November 28, 2010

Homemade Butter

Were having our Turkey Day 2010! celebration tomorrow.  I am super excited!  Shane and I sadly missed out on our Thanksgiving dinner back in October due to some unforeseen circumstances, so we, (I) decided it would be a lot of fun to invite my in-laws and visitors from Europe, over for a turkey dinner.  And a lot of fun it has been planning and thinking and list writing.  I've had full control over the menu because we're coming at it as a dinner party not Thanksgiving.  That just may be the best part, I basically get to design my dream Thanksgiving dinner!  I started cooking today, and one of the items on my list was homemade butter.
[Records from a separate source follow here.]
Calculated properties

## Ir2CoPt in R3m, neutral Co vacancy (V_Co), 36-atom cell, from the pure elements
HSE06 results
remark: doubtful: it includes the strain energy of another functional's geometry
formation energy: 2.09 eV

## LaNi2BiSb in P4/nmm, (100) facet, 6.8 Å film
MS-PBEl results
work function φ: 3.80 eV

## YAg2Si2 in I4/mmm, Sr at the Y position (Sr_Y), 1 in 5
r2SCAN+rVV10 results
ΔE_sub: 0.63 eV

## antifluorite Mg2Si, (311) facet, 17.2 Å film
r2SCAN results
surface energy per unit area: 1.31 J m⁻²

## AgZnGaSe3 in Cm, (010) surface, 10.0 Å film
PBEsol+D3(BJ) results
EA: 4.28 eV

## InGaAsSb in P222_1, Se at the Sb position (Se_Sb), 1 in 8
r2SCAN+SOC results
remark: doubtful: it includes the strain energy of another functional's geometry
ΔE_sub: -0.28 eV

## Ti5WMn4 in P4/mmm, (110) facet, 6.3 Å film
r2SCAN results
remark: doubtful
work function φ: 4.47 eV

## BaCuCrTe3 in P21/m
PBEsol results
remark: without LO-TO splitting
highest optical phonon frequency at Γ: 226 cm⁻¹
First-principles data

Within PBEsol, the (110) surface of Ni5Cu [P4/mmm] (3.5 Å film) (remark: doubtful) is found to have a spin polarisation near the Fermi level of -79.98 %.
Within PET-OMat-S (machine-learned potential), the neutral point defect V(Ni) in CaNiSi3 [I4mm] (25-atom cell, from the pure elements) is found to have a defect formation energy of 2.57 eV.
Within WC, the point defect Pt(Cr) in CrIr3 [Pm-3m] (25% Pt) is found to have a N(E) within ~0.4 eV of E_F of 0.911 states/eV per atom, a spin polarisation near the Fermi level of 11.99 %, a total spin moment per cell of 2.568 μB and a largest on-site spin moment of 1.329 μB.
Within TM, the point defect Ti(Mg) in chalcopyrite MgSiP2 (1 in 8) is found to have a total spin moment per cell of 2.001 μB and a largest on-site spin moment of 1.316 μB.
In(101)/diamond-structured C(001) by r2SCAN+rVV10 with HSE06 band edges -> E$_c$ − E$_F$ at the interface 4.36 eV
TaPd$_2$/AlN(10$\bar{1}$0) Schottky contact by r2SCAN with HSE06 band edges (remark: this method failed its lab check) -> E$_c$ − E$_F$ at the interface 2.90 eV, E$_F$ − E$_v$ at the interface 2.71 eV
P21/c Pd7Se2(10-1) on Pnma MoO3(100) by r2SCAN+rVV10 with HSE06 band edges (remark: this method failed a lab check: a barrier's change between two metals on one substrate) -> E$_c$ − E$_F$ at the interface 0.28 eV, E$_F$ − E$_v$ at the interface 2.92 eV
Cu(001)/Ca-terminated CaSnO$_3$(010) by r2SCAN+rVV10 with HSE06 band edges -> E$_c$ − E$_F$ at the interface 0.53 eV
DFT results

| compound | theory | remark | electron injection barrier [eV] | hole injection barrier [eV] |
|---|---|---|---|---|
| SiSe2 (010) with an Ag (110) overlayer, fit 4 | r²SCAN+rVV10 with HSE06 band edges | this method failed a lab check: a barrier's change between two metals on one substrate | 0.315 | 2.34 |
| cubic ZnS (110) with a PtIn2 (110) overlayer | r²SCAN+rVV10 with HSE06 band edges | this method failed a lab check: a barrier's change between two metals on one substrate | 1.33 | 2.07 |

First-principles data

r²SCAN predicts that Cd<sub>15</sub>SnGe<sub>16</sub>N<sub>32</sub> (P1, No. 1) (temperature: 300, carriers: holes, doping: 19) has an effective polar optical phonon energy ħω_po of 53 meV and an input longitudinal modulus for the AMSET calculation of 252 GPa.
r²SCAN gives AuInSe<sub>2</sub> (gold indium selenide) (I-42m, No. 121) (temperature: 300, carriers: electrons, doping: 19) an effective polar optical phonon energy ħω_po of 15 meV and an input longitudinal modulus for the AMSET calculation of 34 GPa.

I figured that since I was making bread I needed a great butter to go along with it.  Homemade butter is very simple, it all comes down to quality of ingredients.  The better the cream you use the better the end result.  Unfortunately there are no organic creams to be found in my neck of the woods but even so, my butter far surpasses any store bought around here.  Do this as a project, its certainly not something I could use as a substitute in my baking, it's cheaper to buy at the store in pounds, but for on bread where you really taste the butter have a little fun.

Homemade Butter

You can add most anything to flavour the butter in the same step you add the salt.  You could add honey, for honey butter on toast.  You could add rosemary or thyme to melt over sauteed green beans.  You could add smoked paprika and dollop it on top of a steak.

You can easily double and triple the quantities to come out with a better yield.  Two cups of cream makes about 1/2 cup of butter.

2 c cream
salt to taste

Pour the cream into a stand mixer with a whisk attachment.  Cover the top of the bowl tightly with plastic wrap and turn mixer to medium-high speed.  Mix for 5-8 minutes.  The cream will go through the whipped stage and then turn yellowish in colour.  When the mix starts to look pebbly its almost done, just mix it for another minute or so until it separates and the liquid splashes up against the plastic.  Stop the mixer here.

Place a strainer over a bowl and dump the whole mixture into it.  The liquid that falls off is buttermilk and should be saved for baking.

Keeping the butter over the bowl knead the butter to get all the liquid out.  Knead until the butter is dense and creamy.  Mix in salt if you want, or keep it plain.  Refrigerate the butter in an air tight container until needed.